Hi,
On a 4-core Ivybridge platform, when doing a lot of suspend-to-ram/resume
cycles, we were observing processes randomly killed by a SIGFPE.
When dumping the FPU registers state on the SIGFPE (usually a floating stack
underflow/overflow on a floating point arithmetic operation), the FPU registers
looks empty or at least corrupted which was more or less impossible with
respect to the disassembled floating point code.
After doing more tracing, in the faulty case, the process seems to be keeping
FPU ownership over a secondary CPU unplug/re-plug triggered by the suspend.
Then it's doing a lazy restore of its FPU context (ie just using the current
FPU hardware registers as he is the owner) instead of writing them back
to the hardware from the version previously saved in the task context,
despite the fact the whole FPU hardware state has been lost.
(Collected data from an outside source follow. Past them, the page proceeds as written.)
Te -0.636 6.265 -6.263
Sc -9.581 -6.341 -5.438
Sc -9.692 -2.032 -5.362
Sc -2.564 4.129 -5.351
Sc -9.621 6.346 -5.426
Sc -2.617 -4.107 -5.331
Sc -2.563 0.029 -5.324
Sc -9.7 2.101 -5.28
Te -11.449 -4.204 -4.555
Te -4.43 -2.035 -4.514
Te -11.548 0.023 -4.473
Te -4.43 2.096 -4.529
Te -11.495 4.249 -4.512
Te -8.445 -2.06 -2.684
Te -1.404 0.043 -2.668
Te -8.423 2.122 -2.695
Sc -3.228 -2.041 -1.789
Sc -3.258 2.103 -1.795
Sc -10.161 0.061 -1.734
Te -5.093 0.019 -0.866

Sc in place of one Te atom (Ge8Sc17Te31, charge -3, atomic moments summing to 1.3 μB), loosely relaxed in r2SCAN:
56
Lattice="1.261 8.3251 -7.0892 1.261 -8.3251 -7.0892 -14.2017 0 0.0054" pbc="T T T"
Ge -6.628 0.096 -13.325
Sc -1.382 0.038 -12.414
Te -3.236 -2.068 -11.61
Te -10.278 0.035 -11.624
Te -3.24 2.117 -11.603
Sc -5.271 0.038 -10.949
Te -0.141 -4.155 -9.774
Te -7.126 -2.042 -9.809
Te -0.132 0.02 -9.782
Te -7.115 2.086 -9.803
Te -0.135 4.207 -9.787
Sc -9 -4.163 -9.004
Sc -9.024 0.031 -8.981
Sc -1.966 2.124 -8.955
Sc -9.014 4.168 -9.031
Sc -1.981 -2.056 -8.933
Te -3.942 0.037 -8.067
Te -10.977 -6.214 -8.023
Te -3.863 -4.122 -7.973
Te -10.982 -2.047 -8.042
Te -10.965 2.11 -8.015
Te -3.843 4.166 -7.97
Te -10.975 6.263 -8.038
Ge -12.894 -4.166 -7.163
Ge -12.866 0.016 -7.074
Ge -12.891 4.222 -7.147
Ge -6.255 6.799 -7.053
Ge -5.854 -2.261 -7.011
Ge -5.814 2.28 -7.006
Te -7.804 4.182 -6.363
Te -0.662 -6.209 -6.3
Te -7.827 -4.087 -6.342
Te -0.653 -2.044 -6.293
Te -7.789 0.044 -6.34
Te -0.669 2.098 -6.309
Te -0.649 6.261 -6.289
Sc -9.606 -6.337 -5.42
Sc -2.624 -4.145 -5.353
Sc -9.723 -2.028 -5.369
Sc -2.593 0.026 -5.384
Sc -9.622 6.368 -5.446
Sc -9.719 2.108 -5.302
Sc -2.612 4.194 -5.332
Te -11.498 -4.18 -4.571
Te -4.437 -2.045 -4.534
Te -11.568 0.037 -4.491
Te -4.438 2.091 -4.527
Te -11.511 4.259 -4.543
Te -8.46 -2.07 -2.732
Te -1.42 0.028 -2.698
Te -8.447 2.134 -2.72
Sc -3.26 -2.04 -1.794
Sc -3.26 2.093 -1.813
Sc -10.153 0.062 -1.702
Te -5.105 0.02 -0.882
Ge -14.163 0.02 -0.079

Sc in place of one Te atom (Ge8Sc17Te31, charge +4, atomic moments summing to 0.5 μB), loosely relaxed in r2SCAN:
56
Lattice="1.261 8.3251 -7.0892 1.261 -8.3251 -7.0892 -14.2017 0 0.0054" pbc="T T T"
Ge -11.004 -0.052 -13.477
Te -6.547 0.046 -13.309
Sc -1.394 0.038 -12.422
Te -3.191 -2.057 -11.584
Te -3.2 2.093 -11.582
Sc 1.683 -2.228 -10.628
Te -7.34 -1.963 -9.771
Te -0.003 0.007 -9.78
Te -7.297 2.076 -9.759
Te -0.085 4.205 -9.784
Te -0.097 -4.199 -9.748
Sc -1.938 2.182 -8.956
Sc -9.072 -4.106 -8.916
Sc -1.968 -2.049 -8.925
Sc -9.054 4.175 -8.887
Sc -8.995 0.082 -8.658
Te -3.879 -4.142 -8.021
Te -11.048 -1.992 -8.046
Te -3.858 0.046 -8.007
Te -3.876 4.217 -7.996
Te -11.042 -6.258 -7.872
Te -11.005 2.106 -7.932
Te -11.046 6.325 -7.937
Ge 1.2 4.112 -7.266
Ge -5.706 -2.016 -7.198
Ge -5.776 -6.201 -7.132
Ge -5.721 2.103 -7.119
Ge -5.84 6.277 -7.056
Ge 1.179 -4.246 -6.886
Ge 1.22 0.05 -6.925
Te -0.672 -6.259 -6.289
Te -7.764 -4.044 -6.301
Te -0.686 -2.06 -6.3
Te -0.682 2.122 -6.314
Te -7.777 4.167 -6.247
Te -0.607 6.3 -6.239
Te -7.747 0.045 -6.144
Sc -9.55 -6.027 -5.387
Sc -2.611 -4.178 -5.369
Sc -2.661 4.178 -5.361
Sc -9.574 6.196 -5.408
Sc -2.64 0.003 -5.276
Sc -9.736 2.081 -5.263
Sc -9.705 -2.031 -5.208
Te -11.547 -4.176 -4.472
Te -4.476 -2.1 -4.534
Te -11.584 0.039 -4.452
Te -4.462 2.119 -4.494
Te -11.625 4.326 -4.493
Te -1.362 0.008 -2.699
Te -8.508 -2.052 -2.623
Te -8.53 2.149 -2.641
Sc -3.196 -2.017 -1.963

Just invalidating the "fpu_owner_task" when disabling a secondary CPU seems
to solve my issue (it's already reset for the primary CPU).
By the way, when FPU the lazy restore patch was discussed back in february,
Ingo commented (in http://permalink.gmane.org/gmane.linux.kernel/1255423) :
"
I guess the CPU hotplug case deserves a comment in the code: CPU
hotplug + replug of the same (but meanwhile reset) CPU is safe
because fpu_owner_task[cpu] gets reset to NULL.
"
That contradicts my previous observation, so maybe I have totally overlooked
something in this mechanism.
Can you comment ?
I'm still putting my patch proposal in this thread.
The issue seems to exist since 3.4 after the FPU lazy restore was actually
implemented by commit 7e16838d "i387: support lazy restore of FPU state".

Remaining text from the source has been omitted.